Running these scripts enables replication of the testing described in the CoreWeave Storage IO performance Blog. Refer to the blog for more information.
http://www.coreweave.com/blog/storage-benchmarking-distributed-file-storage
The tests are designed to be run under Slurm.
Edit the Slurm settings in the top of the fio-tests.slurm file. Some directives in particular are worth setting for your environment.
This defines how many nodes will be used in the test.
#SBATCH --nodes=8
This defines how many tasks per node. Logically it makes sense to match the number of GPUs per node.
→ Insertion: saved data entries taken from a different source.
[HSE06+BSE] CaCdAl8O14 in C2: 589 nm refractive index with excitonic contributions included = 1.755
HSE06 gives chalcopyrite copper gallium ditelluride a computed band gap of 1.4 eV. In experiments on it, the band gap is 1.23 eV (chalcopyrite).
r2SCAN predicts that hexagonal RbZnBe3F9 (P-6c2) has a computed band gap of 7.0 eV.
r2SCAN+U gives thortveitite-type manganous pyrophosphate (C2/m) a computed band gap of 4.3 eV.
HSE06 predicts that orthorhombic Na2CrO3 (Cmc2_1) has a computed band gap of 3.1 eV.
HSE06 gives cubic rubidium tetrahydridoborate (Fm-3m) a computed band gap of 6.8 eV.
r2SCAN gives cubic Ti2MoIn (Fm-3m) a computed band gap of 0.0 eV.
PBE gives RbSiBO4 (P63) a computed band gap of 5.4 eV.
HSE06 predicts that La2S3 (Cmc21) has a computed band gap of 1.6 eV. Measurements on La2S3 (phase not stated) find a band gap of 2.7 eV.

formula	space group	functional	result
PbCd2Te3	Pmn21	DFT-PBEsol	lattice constant a 4.562 Å; lattice constant b 15.67 Å; lattice constant c 6.217 Å
ordered LaYAl1.5Ga0.5	P-4m2, no. 115	revTPSS	density of states within about 0.4 eV of the Fermi level 0.476 states/eV per atom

DFT results

Compound & Symmetry & Case & Theory & γ_surf [J m⁻²] \\
\hline
K3Bi4Te8 & P-3m1 & (0001) surface & r2SCAN meta-GGA & 0.10 \\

#SBATCH --ntasks-per-node=8
This ensures no other jobs will run on those same nodes whilst the test is ongoing.
#SBATCH --exclusive
This is the partition the tests will be sent to.
#SBATCH -p h200
A little further down the script, 2 paths are defined. MNTPATH defines a temporary location where the container image is stored. TMPPATH is the path that will be tested. Revise these to fit your environment.
MNTPATH=/mnt/perftest
TMPPATH=$MNTPATH/fiotests
Note the filesystem is not cleaned up after testing. So please manually remove the test folder when testing is complete.
Submit the job with the command
sbatch fio-tests.slurm
When the test has finished, you can collect the results by running the python script. No special setup or libraries are needed.
python3 fio-results.py name-of-slurm-log